:: Selected passage

Have a plan for hurricane season

  • Published
  • By Airman 1st Class Ashley Perdue
  • 6th Air Mobility Wing Public Affairs
“It's no secret that MacDill and the Tampa Bay area are not too far above sea-level, and some say we are long overdue to feel the effects of a major hurricane strike,” said Leighton Reid, an emergency management technician assigned to the 6th Civil Engineering Squadron.

With the month of June just around the corner, this is the time to ensure that members of MacDill are ready to take on hurricane season, which begins June 1 and lasts through November 30.

“It's critically important for us in the Tampa Bay region to know our hurricane evacuation zone designation, and to have both a primary and alternate way out due to the limited number of evacuation routes we have here on the coast,” said Reid. “Being informed prior to any storm is key.”

The emergency management team and the National Weather Service partners recommend the following courses of action as we enter into the hurricane season:

1. Determine your risk. Find out what types of wind and water hazards could happen where you live.

::::

Exercise prompt ::
According to the hurricane preparedness article above, on what dates does hurricane season begin and end?

:: Supplied information

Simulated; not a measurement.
{"formula": "ZrGe2", "space_group": "Cmcm", "property": "dilute substitutional solute", "of": {"solute": "Sc"}, "method": {"name": "r²SCAN supercell, relaxed in a fixed cell and corrected for its strain", "program": "dft", "known_error": "In pure non-magnetic metals, plain r²SCAN missed 22 measured heats of solution by 0.13 eV on average and up to 0.5, 32 changes of volume by 0.6 Å³ and up to 3.8, with transition metals' the worst, and 18 bindings with a vacancy by 0.07 eV and up to 0.2, and all three heats at saturation were 0.3 to 0.7 eV too high; no compound was checked."}, "notes": ["One atom of Sc took the place of one of Zr or Ge in a supercell of 54 atoms that repeats every 9.5 Å, and the atoms were relaxed in the fixed cell. Each of three unlike sites was calculated.", "An element's sites are numbered in the order in which the structure lists them."], "values": {"replaces": "Zr", "heat_of_solution_from_its_element_eV": -1.97, "chemical_potential_of_the_replaced_atom_for_that_heat_from_its_element_eV": -1.88, "heat_of_solution_at_saturation_eV": -0.18, "change_of_volume_Å3_per_solute_atom": -0.6}, "structure": {"cell": {"a": 3.815, "b": 15.235, "c": 3.77}, "sites": [["Zr", "4c", 0, 0.1062, 0.25], ["Ge", "4c", 0, 0.4425, 0.25], ["Ge", "4c", 0, 0.7496, 0.25]], "relaxed_in": "r²SCAN", "starting_structure": "a measured one from the Crystallography Open Database"}, "ground_state": {"method": "r²SCAN", "program": "dft", "energy_above_hull_meV_per_atom": 0, "magnetic_order": "none"}, "notes_on_the_results": {"notes": ["Its heat of solution on Zr is −1.97 eV, counted from hcp Sc (space group P6_3/mmc, ferromagnetic in r²SCAN, unlike the real metal; the moments lower that metal by about 40 meV per Sc atom), so dissolving it gives off heat. That is for the growth of the host that favours the solute most, with a chemical potential, counted from the element at 0 K, of −1.88 eV for Zr, in equilibrium with elemental Ge. The heat would be 0.19 eV on Ge1 and 0.59 eV on Ge2, in the growth that favours each. So those differences needn't be site preferences. The Sc prefers the site of Zr to that of Ge1 by 2.29 eV where the host is grown poorest in Zr, and the site of Zr to that of Ge1 by 1.90 eV where it is poorest in Ge. At saturation the heat on Zr is −0.18 eV, with chemical potentials, counted from the elements at 0 K, of −1.79 eV for Sc and −1.87 eV for Zr, in equilibrium with solid ScZrGe₄ (structure by analogy). That heat depends on how stable solid ScZrGe₄ really is, for which only a predicted structure was used. With little or no cost even then, it may dissolve far beyond the dilute limit, or form a compound that isn't listed.", "With the Sc on Zr, relaxing moves the nearest atoms: 10 Ge by 0.01 Å inwards. The Sc ends 0.02 Å off the site, and as nearest neighbours has 10 Ge at 2.77 to 3.11 Å. By the cell's stress and the host's bulk modulus, each atom of Sc would shrink the crystal by 0.6 Å³, or 3% of a mean atom's volume. The Sc has next to no moment.", "On Ge1 the Sc would change the volume by +6.8 Å³, ends 0.84 Å off the site, and has 6 Ge at 2.83 to 2.86 Å and 4 Zr at 2.89 Å. On Ge2 it would change the volume by +6.7 Å³, and has 4 Ge at 2.71 Å and 4 Zr at 3.02 Å.", "No site between the atoms was calculated. Each cell was relaxed again after the Sc had been pushed 0.3 Å off its place, so that no symmetry could hold it. That gained no more than 0.02 eV. A lower form may still have been missed. Zero-point motion and the entropy of vibrations are left out."]}, "run_times": {"this_property": ["Choice of a supercell: 3 s on 16 vCPUs (Intel Xeon).", "r²SCAN single point (6 atoms, 1,296 k-points): 17 s on 4 vCPUs (Intel Xeon 6975P-C).", "r²SCAN single point, 2 runs (6 atoms, 1,296 k-points): 18 to 20 s each on 4 vCPUs (AMD EPYC).", "r²SCAN single point, 6 runs (54 atoms): from 40 s (16 k-points, spin-polarised) to 2.1 min (144 k-points) on 16 vCPUs (AMD EPYC), summing to 7.9 min.", "r²SCAN relaxation in a fixed cell, 9 runs (54 atoms, 16 k-points): from 23 s (4 steps) to 76 s (7 steps) on 16 vCPUs (AMD EPYC), summing to 6.7 min.", "Together these used 4.0 vCPU-hours.", "Its runs, timed or not, include those on the perfect crystal, but not any shared ones behind its elements' energies and its competing phases."]}}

::::

Result for this exercise ::
Hurricane season begins June 1 and lasts through November 30.